There are a slew of qualities I admire about myself. I prefer to see myself as kind, honest, friendly and athletic. I wish the last one was a joke but it’s not. I consider myself above average in athleticism. I play softball with other guys who think they’re younger than they really are. Sometimes I make a good play. I’m pretty fast around the bases and I subsequently do well in the outfield. Except when I’m misjudging fly balls and throwing the ball away. I guess my arm isn’t as accurate as it could be.
Self deception is alive and well and I’m under its spell.
I also consider myself to have a healthy helping of empathy. I care about everything and everyone. A lot. It’s exhausting. I consider it a gift though and feel good knowing I’m concerned for others. It’s easy for me to identify with their joy and their pain though I seem to connect with their pain more frequently. I’m empathetic and identify as such. I exhibit highly empathetic characteristics. If you know me you already know this.
Yet I fail to empathize with my wife on a regular basis. My children, too. And that guy in the car that’s not driving the way I want him to. (Yes, that’s still a thing for me but I’m recovering.)

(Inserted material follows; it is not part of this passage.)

4.964209, 0.008309], [2.284845, -0.123521, 0.008822], [7.348781, 4.956699, 0.008822], [4.805882, -0.109802, 0.009286], [6.070472, 3.683967, 1.729199], [6.083802, 6.235519, 1.807198], [3.563664, 1.141458, 1.807198], [6.0481, -1.361062, 1.807198], [3.515943, 6.196271, 1.80783], [7.325921, 4.866204, 3.52002], [4.805882, -0.109802, 3.764877], [9.834982, 5.009927, 3.547217], [4.867253, 4.977817, 3.547217], [2.19435, -0.100661, 3.52002], [3.088633, -0.416106, 12.795834], [7.641366, 5.760488, 12.795834], [4.499579, 1.607447, 12.795834], [3.995123, 5.259172, 12.805434], [6.070472, 3.683967, 13.023342], [4.805882, -0.109802, 10.982716], [6.861701, -1.622859, 11.072521], [3.782326, 6.993535, 11.07792], [5.822006, 5.421918, 11.072521], [2.750063, 1.403254, 11.072521], [4.062443, 5.189623, 9.263524], [6.070472, 3.683967, 9.264398], [2.998312, -0.382136, 9.285613], [7.607396, 5.670167, 9.285613], [4.533548, 1.697768, 9.285613], [5.8185, 5.376557, 7.440267], [7.847463, 3.969458, 7.45337], [4.805882, -0.109802, 7.504478], [6.907062, -1.626365, 7.440267], [3.826783, 6.965336, 7.45337], [7.704464, 5.734969, 5.66271], [4.43648, 1.632965, 5.66271], [3.994396, 5.191002, 5.719708], [6.070472, 3.683967, 5.472949], [3.063115, -0.479204, 5.66271]]}}], "run_times": ["r²SCAN equation of state in the DFT code (1 atoms): 16 s on 16 vCPUs (Intel Xeon).", "vibrations with the learned potential PET-OMat (108 atoms): 66 s on 16 vCPUs (Intel Xeon).", "search for sites, and vibrations, with the learned potential PET-OMat, 4 runs (88 to 108 atoms): 89 to 289 s each on 16 vCPUs (AMD EPYC).", "r²SCAN relaxation, 7 runs (88 to 108 atoms): 35 to 1,682 s each on 16 vCPUs (AMD EPYC).", "search for the boundary's structure with the learned potential PET-OMat, 3 runs (88 to 100 atoms): 44 to 54 s each on 16 vCPUs (Intel Xeon).", "r²SCAN relaxation, 7 runs (88 to 100 atoms): 253 to 1,847 s each on 60 vCPUs (AMD EPYC)."]}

It’s not just empathy. I’m a kind person who isn’t always that kind. I’m an honest person who sometimes “glosses” over things to make it easier.
“Well, that’s mostly the truth…”
I’m a hard worker who knows how to be lazy.
I’m a trusting person who sometimes has a hard time placing trust.
As Chris Argyris concludes: “Put simply, people consistently act inconsistently, unaware of the contradiction between their espoused theory and their theory-in-use, between the way they think they are acting and the way they really act.”
Recently I’ve made a commitment to see things for what they really are as much as I am able. For myself, that includes letting go of the fear and looking for the places where somethings’s “out.” For others, that includes letting go of the fear and looking for the places where something might be just fine despite my desire for them to be wrong.
We all have filters for ourselves and for others. May I suggest we challenge those automatic assumptions?
So far, it’s working out pretty well for me.